Like many of his U.S. press colleagues, New York Times foreign policy columnist Thomas L. Friedman has pronounced himself “unreservedly happy” about the Iraqi election of Jan. 30, adding: “you should be, too.”

But there is a dark potential to those pleasing images of Iraqis voting in the face of violence. Rather than pointing toward an exit for the United States from Iraq, the election may be just another mirage leading U.S. troops deeper into Iraq’s long and bloody history of sectarian violence between Sunnis and Shiites.

Indeed, if the Sunni-based insurgency doesn’t give up in the months ahead, American soldiers could find themselves enmeshed in a long and brutal civil war helping the Shiite majority crush the resistance of the Sunni minority. The Sunnis, who have long dominated Iraq, find themselves in a tight corner and may see little choice but to fight on.

The U.S. invasion of Iraq in March 2003 started the Sunnis’ reversal of fortune by ousting the Sunni-run government of Saddam Hussein. Since then, the armed resistance, based in the so-called Sunni Triangle, has represented the Sunnis’ reaction to their sharply diminished status as well as their resentment of the U.S.-led military occupation.

Now, the election has hardened this new reality of the Sunnis’ secondary role, leaving them a painful choice of either accepting Shiite domination of the country’s political system or challenging the powerful U.S. military in a guerrilla war that could turn many Sunni communities into smoking ruins like Fallujah.

Bush’s Bandwagon

Those troubling prospects represent a scenario that the U.S. news media has largely ignored amid the effusive coverage of the Iraqi election. As Iraqis raised fingers stained with voting ink, American journalists scrambled over each other to climb on board George W. Bush’s bandwagon.

Just as the U.S. press corps feared challenging Bush during the WMD hysteria in fall 2002 or after the toppled Saddam Hussein statue in spring 2003, the press corps treated the Iraqi election as an unquestioned success story, much as Friedman did in his New York Times column, which was entitled “A Day to Remember.” [NYT, Feb. 3, 2005]

But, like those earlier examples of press acquiescence, the lack of skepticism about the real meaning of the Jan. 30 election carries more potential dangers for Americans, especially if the triumphal Bush administration now starts dusting off its most ambitious plans for the Middle East.

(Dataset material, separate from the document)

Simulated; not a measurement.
{"material": "amorphous SiO₂/largely crystalline HfO₂ with an oxide layer of 75% Dy and 25% Ti", "family": "dipole layers between amorphous silica and largely crystalline hafnia", "design": {"dopant": "Dy", "codopant": "Ti", "share": 25}, "added_cations_1e14_per_cm2": {"Dy": 5.44, "Ti": 1.81}, "method": "Learned potentials made this structure. NEP89 quenched the two films, and PET-MAD relaxed them, and then, with every mass set to 25 u, melted the middle of the stack at 5000 K, held it at 3200 K for 4.5 ps, cooled it to 1400 K in 9 ps and then to 100 K, and relaxed it. r²SCAN in our DFT code at 500 eV (PAW, Γ point, dipole correction) then relaxed it for up to 12 steps, towards 0.12 eV/Å. Atoms tagged 0 stayed where the potentials put them, and those tagged 2 moved as one body. The undoped stacks' and crystalline oxides' values were calculated beforehand in our DFT code, with the same PAW files. A threshold shift is the vacuum step of a blank, which is the same stack with a layer of HfO₂, less this stack's. The learned potential is poor for open 4f shells, so it melted Y in place of Dy, and only the DFT relaxation tells the two apart. There Dy is trivalent, with its 4f electrons held in the core, so their levels are left out of the gap.", "check_against_measurements": "This method missed its check: for six elements, differences between mean shifts were 0.32 V off, where 0.25 was allowed and predicting no change gives 0.44. That supports a large change's direction, and not its size. The other quantities are unchecked. Measured with Dy alone, in other stacks: about −0.25 V from a 1 nm cap, of which an unknown share reached the interface (Van Elshocht et al., Journal of Vacuum Science and Technology B 27, 209, 2009). Measured with Ti alone, in other stacks: about +0.25 V for 1 nm of its oxide (Maeng et al., Applied Physics Letters 96, 082905, 2010).", "limits": "There is no silicon channel, gate metal or fixed charge, and the layer was put at the interface by hand. The potentials have no explicit long-range electrostatics. PET-MAD's energies favour large dipoles more than r²SCAN's do, so it probably exaggerates differences between layers. The slab's free faces can set its gap. The melt's height is fixed by an assumed volume for each oxide, which the added thickness mostly repeats.", "note": "This is one small glass. Its step scatters from glass to glass by 0.6 to 1.2 V, depending on the layer, so only the mean of many is a prediction. A state's shares are as our DFT code divides it among the atoms, and another division would give other shares.", "caution": "Some of these results are doubtful; see the notes after them.", "zero_of_the_shifts": "The blank only adds HfO₂ to HfO₂, which should shift nothing, yet its vacuum step lies 0.26 ± 0.05 V from that of the stack with no layer, for an unknown cause. So the zero of these shifts is unsure by about that much, and those from the blank were mostly more negative than the measured ones. This layer's mean shift is negative from the blank and positive from the stack with no layer, so the calculation doesn't show which way it moves a threshold.", "threshold_shift_of_all_cells_V": {"mean": -0.188, "standard_error": 0.069, "cells": 127, "mean_from_the_stack_with_no_layer": 0.077}, "r2SCAN": {"vacuum_step_hafnia_less_silica_eV": -0.779, "slab_gap_eV": 3.937, "highest_filled_state_shares": {"O": 0.96, "Si": 0.0, "Hf": 0.04, "Dy": 0.0, "Ti": 0.0}, "lowest_empty_state_shares": {"O": 0.23, "Si": 0.0, "Hf": 0.03, "Dy": 0.04, "Ti": 0.7}, "threshold_shift_V": -0.838, "largest_force_left_eV_per_angstrom": 0.09, "dopants": {"Dy": {"effective_coordination_number": 5.1, "oxygen_bond_angstrom": 2.267, "share_of_its_oxygens_on_Si": 0.22, "share_of_its_oxygens_on_Hf": 0.65}, "Ti": {"effective_coordination_number": 4.35, "oxygen_bond_angstrom": 1.868, "share_of_its_oxygens_on_Si": 0.22, "share_of_its_oxygens_on_Hf": 0.44}}, "Si_O_Si_bridges": 45, "oxygens_on_one_Si": 6, "O_O_bonds": 0}, "structure_from_the_learned_potentials": {"cell_angstrom": [10.5, 10.5, 29.0], "elements": "O O O O Si O Si O O O O O Si O O Si Si Si O Si Si O O O Si O Si O O Si O O O Si O O O O O Si Si O O Si O O O O O Si Si O O O O O O Si Si O Si O O O Si Si O O Si O O Si O O Hf Hf O O O O O O O O O Hf Hf O Hf O Hf Hf Hf Hf O O Hf O Hf O O O O O O O O Hf Hf O Hf Hf Hf O O O Hf O O O O O O Hf O Hf O O O O O O Hf Hf O O O Hf O O O O Hf Hf Dy O O O O Dy O Ti Dy O Ti Dy Dy O O Dy O O O O O", "tags": "101100001101111010111001000011101101111100010001011101000000111001010010112112121122211212111222212212111212222211222221211211111212212111122212111111111111111111111", "positions_angstrom": [[3.203, 9.042, 9.228], [8.443, 6.073, 7.689], [6.18, 3.894, 11.833], [7.217, 7.778, 11.595], [9.724, 2.888, 8.171], [2.887, 0.908, 7.875], [4.263, 3.494, 6.843], [10.034, 6.24, 5.679], [0.75, 9.38, 9.956], [2.508, 9.14, 11.778], [4.219, 4.968, 6.176], [9.304, 6.591, 10.244], [3.536, 1.701, 9.116], [5.201, 7.601, 9.973], [9.458, 7.168, 18.123], [7.697, 0.242, 5.7], [2.812, 5.285, 13.848], [8.454, 5.959, 6.056], [5.584, 9.85, 11.723], [2.918, 7.574, 11.979], [5.158, 3.603, 13.053], [3.634, 6.554, 8.038], [2.22, 6.694, 5.873], [1.68, 4.195, 14.147], [1.938, 1.7, 6.788], [7.77, 4.581, 5.466], [6.352, 8.117, 5.96], [4.83, 7.526, 5.816], [7.665, 4.672, 9.896], [6.029, 0.429, 10.535], [8.837, 3.077, 11.762], [3.028, 2.708, 6.087], [8.913, 8.824, 8.846], [8.872, 5.472, 9.131], [8.655, 2.882, 6.983], [9.306, 1.89, 9.459], [5.994, 3.857, 14.41], [4.574, 2.087, 13.137], [2.536, 0.979, 10.296], [8.73, 1.603, 11.005], [7.491, 9.409, 8.343], [9.236, 10.458, 5.257], [0.541, 7.594, 7.774], [2.255, 9.86, 10.316], [6.641, 9.567, 5.228], [3.904, 3.24, 8.435], [10.012, 4.357, 8.805], [6.683, 9.805, 9.617], [6.643, 8.289, 7.543], [3.701, 7.489, 9.346], [7.704, 4.21, 11.466], [4.531, 7.644, 12.461], [7.672, 0.173, 7.334], [9.482, 7.802, 12.74], [0.144, 10.117, 7.541], [0.609, 8.67, 5.373], [5.844, 3.1, 6.672], [0.024, 8.908, 8.622], [0.727, 7.261, 6.174], [7.322, 1.73, 5.148], [8.66, 6.925, 11.728], [3.47, 5.757, 15.254], [2.802, 6.828, 10.543], [1.306, 0.767, 5.616], [0.179, 10.134, 5.911], [5.678, 8.21, 11.393], [0.671, 2.4, 7.589], [8.318, 5.444, 12.374], [3.73, 6.478, 6.44], [7.495, 7.1, 5.414], [4.933, 1.197, 9.679], [7.357, 3.101, 6.054], [7.074, 5.276, 19.568], [0.589, 5.106, 16.378], [7.451, 7.189, 23.424], [0.068, 5.303, 18.257], [8.522, 9.22, 15.584], [8.599, 1.939, 23.852], [8.423, 5.696, 15.515], [8.925, 3.69, 22.039], [4.235, 7.259, 18.224], [1.993, 8.919, 19.888], [3.349, 5.436, 23.849], [0.951, 3.686, 21.846], [0.912, 8.938, 23.804], [3.123, 0.147, 19.958], [0.285, 2.14, 18.364], [8.6, 8.937, 23.852], [8.212, 3.693, 20.002], [6.2, 3.691, 21.839], [5.659, 8.989, 18.438], [5.304, 1.957, 18.224], [3.137, 7.19, 19.9], [7.451, 3.689, 23.425], [3.355, 8.943, 23.848], [6.159, 8.94, 23.793], [4.791, 8.941, 22.319], [9.56, 5.483, 20.219], [10.043, 8.94, 22.33], [3.354, 1.94, 23.848], [9.652, 8.936, 20.116], [3.67, 3.689, 22.031], [9.256, 3.678, 18.268], [3.795, 9.974, 14.776], [1.174, 2.049, 16.511], [3.675, 7.19, 22.039], [4.443, 3.832, 17.985], [4.79, 1.941, 22.318], [7.454, 0.188, 23.425], [0.91, 1.941, 23.807], [10.042, 1.94, 22.331], [2.204, 3.688, 23.429], [8.176, 0.354, 19.662], [1.228, 9.104, 16.895], [8.923, 7.192, 22.034], [6.154, 5.44, 23.796], [2.204, 7.189, 23.429], [6.201, 7.188, 21.837], [0.953, 7.192, 21.845], [4.373, 5.619, 20.224], [3.674, 0.192, 22.032], [4.117, 0.028, 18.152], [4.457, 8.926, 20.219], [2.209, 0.189, 23.43], [1.651, 0.805, 18.842], [8.221, 7.248, 19.781], [4.218, 1.81, 16.142], [9.623, 1.948, 20.236], [7.048, 2.114, 19.609], [0.906, 5.444, 23.797], [7.195, 9.074, 19.883], [8.597, 5.442, 23.848], [4.788, 5.439, 22.321], [5.426, 5.567, 18.404], [6.158, 1.942, 23.792], [6.708, 0.252, 18.004], [1.482, 6.687, 18.828], [0.52, 8.521, 18.568], [9.35, 0.584, 18.03], [8.927, 0.189, 22.039], [0.953, 0.188, 21.849], [6.202, 0.188, 21.839], [7.54, 7.5, 16.076], [10.038, 5.442, 22.324], [8.031, 0.982, 16.23], [2.249, 6.699, 13.148], [7.086, 1.539, 10.899], [6.909, 7.327, 18.211], [6.665, 7.731, 14.289], [2.529, 3.894, 16.532], [4.422, 1.73, 20.106], [7.139, 4.153, 15.769], [4.587, 7.785, 14.914], [9.11, 0.377, 11.943], [4.866, 0.958, 14.596], [10.0, 4.553, 14.574], [8.094, 9.395, 13.405], [6.753, 2.773, 16.973], [1.426, 3.822, 18.547], [2.479, 0.262, 16.569], [5.743, 8.613, 16.473], [8.652, 3.019, 15.223], [6.136, 5.613, 16.497], [3.952, 4.674, 12.858], [6.609, 0.519, 14.56]]}, "structure_after_r2SCAN": {"cell_angstrom": [10.5, 10.5, 29.0], "elements": "O O O O Si O Si O O O O O Si O O Si Si Si O Si Si O O O Si O Si O O Si O O O Si O O O O O Si Si O O Si O O O O O Si Si O O O O O O Si Si O Si O O O Si Si O O Si O O Si O O Hf Hf O O O O O O O O O Hf Hf O Hf O Hf Hf Hf Hf O O Hf O Hf O O O O O O O O Hf Hf O Hf Hf Hf O O O Hf O O O O O O Hf O Hf O O O O O O Hf Hf O O O Hf O O O O Hf Hf Dy O O O O Dy O Ti Dy O Ti Dy Dy O O Dy O O O O O", "tags": "101100001101111010111001000011101101111100010001011101000000111001010010112112121122211212111222212212111212222211222221211211111212212111122212111111111111111111111", "positions_angstrom": [[3.2, 9.076, 9.178], [8.443, 6.073, 7.689], [6.267, 4.035, 11.807], [7.274, 7.827, 11.527], [9.724, 2.888, 8.171], [2.887, 0.908, 7.875], [4.263, 3.494, 6.843], [10.034, 6.24, 5.679], [0.762, 9.385, 9.948], [2.573, 9.255, 11.744], [4.219, 4.968, 6.176], [9.403, 6.647, 10.219], [3.54, 1.718, 9.111], [5.221, 7.689, 9.973], [9.627, 7.724, 18.032], [7.697, 0.242, 5.7], [2.98, 5.576, 13.849], [8.454, 5.959, 6.056], [5.671, 9.928, 11.736], [2.987, 7.702, 11.972], [5.277, 3.895, 13.064], [3.634, 6.554, 8.038], [2.22, 6.694, 5.873], [1.906, 4.461, 14.238], [1.938, 1.7, 6.788], [7.77, 4.581, 5.466], [6.352, 8.117, 5.96], [4.83, 7.526, 5.816], [7.696, 4.787, 9.896], [6.07, 0.496, 10.537], [8.901, 3.181, 11.69], [3.028, 2.708, 6.087], [8.911, 8.828, 8.848], [8.925, 5.52, 9.127], [8.655, 2.882, 6.983], [9.309, 1.899, 9.424], [6.143, 4.261, 14.375], [4.68, 2.394, 13.182], [2.516, 1.031, 10.264], [8.778, 1.701, 10.98], [7.491, 9.409, 8.343], [9.236, 10.458, 5.257], [0.541, 7.594, 7.774], [2.262, 9.906, 10.272], [6.641, 9.567, 5.228], [3.904, 3.24, 8.435], [10.012, 4.357, 8.805], [6.686, 9.872, 9.594], [6.643, 8.289, 7.543], [3.73, 7.53, 9.333], [7.792, 4.334, 11.461], [4.59, 7.776, 12.48], [7.672, 0.173, 7.334], [9.558, 7.926, 12.694], [0.144, 10.117, 7.541], [0.609, 8.67, 5.373], [5.844, 3.1, 6.672], [0.024, 8.908, 8.622], [0.727, 7.261, 6.174], [7.322, 1.73, 5.148], [8.733, 7.04, 11.692], [3.666, 6.149, 15.199], [2.855, 6.905, 10.561], [1.306, 0.767, 5.616], [0.179, 10.134, 5.911], [5.743, 8.291, 11.39], [0.671, 2.4, 7.589], [8.423, 5.562, 12.363], [3.73, 6.478, 6.44], [7.495, 7.1, 5.414], [4.934, 1.242, 9.712], [7.357, 3.101, 6.054], [7.288, 5.818, 19.491], [0.826, 5.681, 16.303], [7.728, 7.782, 23.333], [0.278, 5.866, 18.172], [8.74, 9.627, 15.51], [8.875, 2.532, 23.761], [8.65, 6.156, 15.519], [9.202, 4.284, 21.948], [4.423, 7.814, 18.116], [2.22, 9.504, 19.76], [3.625, 6.029, 23.758], [1.228, 4.28, 21.755], [1.188, 9.532, 23.713], [3.346, 0.722, 19.89], [0.478, 2.7, 18.283], [8.877, 9.53, 23.761], [8.441, 4.258, 19.933], [6.476, 4.284, 21.748], [5.872, 9.557, 18.351], [5.52, 2.494, 18.133], [3.352, 7.778, 19.821], [7.728, 4.282, 23.334], [3.631, 9.536, 23.757], [6.435, 9.534, 23.702], [5.067, 9.534, 22.228], [9.78, 6.071, 20.138], [10.319, 9.533, 22.239], [3.63, 2.533, 23.757], [9.877, 9.514, 20.04], [3.947, 4.282, 21.94], [9.464, 4.254, 18.186], [3.985, 10.347, 14.828], [1.359, 2.583, 16.452], [3.951, 7.783, 21.948], [4.684, 4.37, 17.902], [5.067, 2.534, 22.227], [7.73, 0.781, 23.334], [1.186, 2.534, 23.716], [10.318, 2.534, 22.24], [2.48, 4.281, 23.338], [8.392, 0.927, 19.581], [1.362, 9.668, 16.825], [9.2, 7.786, 21.942], [6.43, 6.033, 23.705], [2.48, 7.782, 23.338], [6.477, 7.781, 21.746], [1.229, 7.785, 21.754], [4.597, 6.203, 20.134], [3.95, 0.785, 21.941], [4.318, 0.547, 18.087], [4.69, 9.49, 20.143], [2.485, 0.782, 23.339], [1.901, 1.428, 18.77], [8.424, 7.801, 19.73], [4.476, 2.255, 16.128], [9.852, 2.522, 20.152], [7.28, 2.684, 19.523], [1.183, 6.037, 23.706], [7.421, 9.644, 19.778], [8.873, 6.035, 23.757], [5.064, 6.032, 22.23], [5.628, 6.119, 18.337], [6.434, 2.535, 23.701], [6.923, 0.812, 17.905], [1.68, 7.249, 18.774], [0.708, 9.063, 18.499], [9.553, 1.143, 17.944], [9.203, 0.782, 21.948], [1.229, 0.782, 21.758], [6.478, 0.782, 21.748], [7.764, 7.943, 16.092], [10.314, 6.036, 22.233], [8.253, 1.482, 16.121], [2.243, 6.875, 13.122], [7.136, 1.591, 10.912], [7.085, 7.846, 18.186], [6.853, 8.087, 14.27], [2.729, 4.389, 16.52], [4.658, 2.299, 20.01], [7.337, 4.648, 15.688], [4.806, 8.161, 14.966], [9.254, 0.509, 11.9], [5.074, 1.306, 14.626], [10.234, 5.041, 14.544], [8.273, 9.626, 13.384], [7.005, 3.299, 16.897], [1.622, 4.385, 18.482], [2.647, 0.788, 16.526], [6.009, 9.14, 16.408], [8.854, 3.517, 15.131], [6.322, 6.163, 16.398], [4.085, 4.97, 12.824], [6.822, 0.909, 14.513]]}, "notes_on_the_results": {"known_limit": "Where our DFT code holds a lanthanide's 4f shell in the core, it uses pslibrary's PAW files with an added f projector. That projector was set by agreement with VASP, so a repeat in VASP isn't wholly independent. "}, "run_times": ["melt and quench of 2 cells with the learned potential PET-MAD, 64 runs (165 atoms): 1,990 to 5,839 s each on 4 vCPUs (AMD EPYC, Intel Xeon).", "r²SCAN relaxation in our DFT code, 128 runs (165 atoms): 114 to 1,464 s each on 16 vCPUs (AMD EPYC, Intel Xeon).", "HSE06 single point in our DFT code, 4 runs (165 atoms): 517 to 882 s each on 16 vCPUs (AMD EPYC)."]}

If that happens, the military disaster in Iraq – already with the deaths of more than 1,400 American soldiers and tens of thousands of Iraqis – could be just a prelude to more catastrophes to come.

Iraq Mistakes

Indeed, many of the U.S. mistakes in Iraq can be traced to the American euphoria after the successful three-week U.S. military campaign that ousted Hussein in April 2003. Just weeks later, Bush donned a flight suit, landed on a U.S. aircraft carrier returning home from Iraq, and pronounced the end of major combat while standing under a banner reading “Mission Accomplished.”

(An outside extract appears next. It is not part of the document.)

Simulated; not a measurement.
{"formula": "Gd(SO4)(OH)", "space_group": "P2_1/c", "property": "a calculation that gave no result", "of": {"calculation": "magnetocrystalline anisotropy", "settings": {"functional": "r2SCAN", "self-consistent": true}}, "method": {"name": "magnetocrystalline anisotropy, for the crystal as relaxed in r²SCAN", "program": "dft"}, "notes": ["The remaining notes are on the crystal's structure and ground state.", "The gap in r²SCAN is typically 20 to 30% too narrow, by our tests.", "r²SCAN can choose the wrong magnetic order, or give one to a crystal that really has none."], "caution": "The crystal's structure or ground state is in some doubt; see the notes after the results.", "structure": {"cell": {"a": 4.413, "b": 12.254, "c": 6.953, "beta": 111.02}, "sites": [["Gd", "4e", 0.1639, 0.0618, 0.3014], ["H", "4e", 0.2128, 0.6541, -0.0206], ["S", "4e", 0.4119, 0.1475, 0.8917], ["O", "4e", 0.1982, 0.0687, 0.9511], ["O", "4e", 0.2353, 0.2503, 0.8268], ["O", "4e", 0.235, 0.5826, 0.0432], ["O", "4e", 0.2917, 0.6661, 0.431], ["O", "4e", 0.4808, 0.0991, 0.7176]], "relaxed_in": "r²SCAN", "starting_structure": "a measured one from the Crystallography Open Database"}, "ground_state": {"method": "r²SCAN", "program": "dft", "energy_above_hull_meV_per_atom": 0, "magnetic_order": "antiferromagnetic", "kind_of_order_is_decided_in_this_method": false}, "notes_on_the_results": {"notes": ["The anisotropy is not settled, since the spins' response to spin–orbit coupling comes out unstable. An unstable response may be the method's fault, or the calculated collinear order may be no minimum.", "The remaining notes are on the crystal's structure and ground state.", "The magnetic order is undecided, since the lowest states are too close to rank with confidence."]}, "run_times": {"this_calculation": ["r²SCAN single point with force-theorem magnetic anisotropy, stopped by an error, 3 runs (32 atoms, 30 k-points, spin-polarised): 2.0 to 2.4 min each on 16 vCPUs (AMD EPYC), summing to 6.7 min."]}}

Then, instead of moving to hold quick elections favored by the first U.S. administrator in Iraq, retired Gen. Jay Garner, Bush’s neoconservative advisers pushed instead to restructure Iraq’s economy by selling off government assets and adopting a “free-market” model. A quick election might have given some legitimacy to a new Iraqi government and left less political space for insurgents to build their resistance to the U.S. occupation.

But the neoconservatives in Washington saw Iraq as a chance to experiment with their economic and political theories in a Middle Eastern country, much as an earlier generation of U.S. policymakers oversaw a crash dismantling of the old communist structures in Russia in the early 1990s.

Reflecting these pumped-up ambitions, Garner’s replacement, Paul Bremer, put off Iraqi elections pending the drafting of a constitution. Over the next several months, however, the Bush administration's ambitious economic schemes floundered, as the insurgency grew and began killing significant numbers of U.S. soldiers.

Eventually, faced with demands from Shiite cleric, Grand Ayatollah Ali Sistani, U.S. officials agreed to accelerate the timetable for elections. By then, however, Sunni areas had become largely ungovernable.

Many Sunni leaders urged a postponement of the Jan. 30 election until better security could be arranged. But Shiite leaders, sensing certain victory, insisted on the scheduled election as did President Bush, who had built up the election as a potential turning point in the Iraq War.

Public Diplomacy?

The election indeed did prove to be a public-relations boon for the Bush administration and a psychological setback for the insurgents. Much of the enthusiasm about the voting appears real, although some may have been generated by a well-crafted “public diplomacy” effort.

Early claims of a 72 percent turnout set the tone for the day’s glowing press coverage, a positive media spin that continued even as the turnout estimates slipped downward – to the mid-50s – as the day wore on. Later reports indicated that many polling stations in Sunni areas were virtually deserted and others hadn’t gotten a full supply of ballots.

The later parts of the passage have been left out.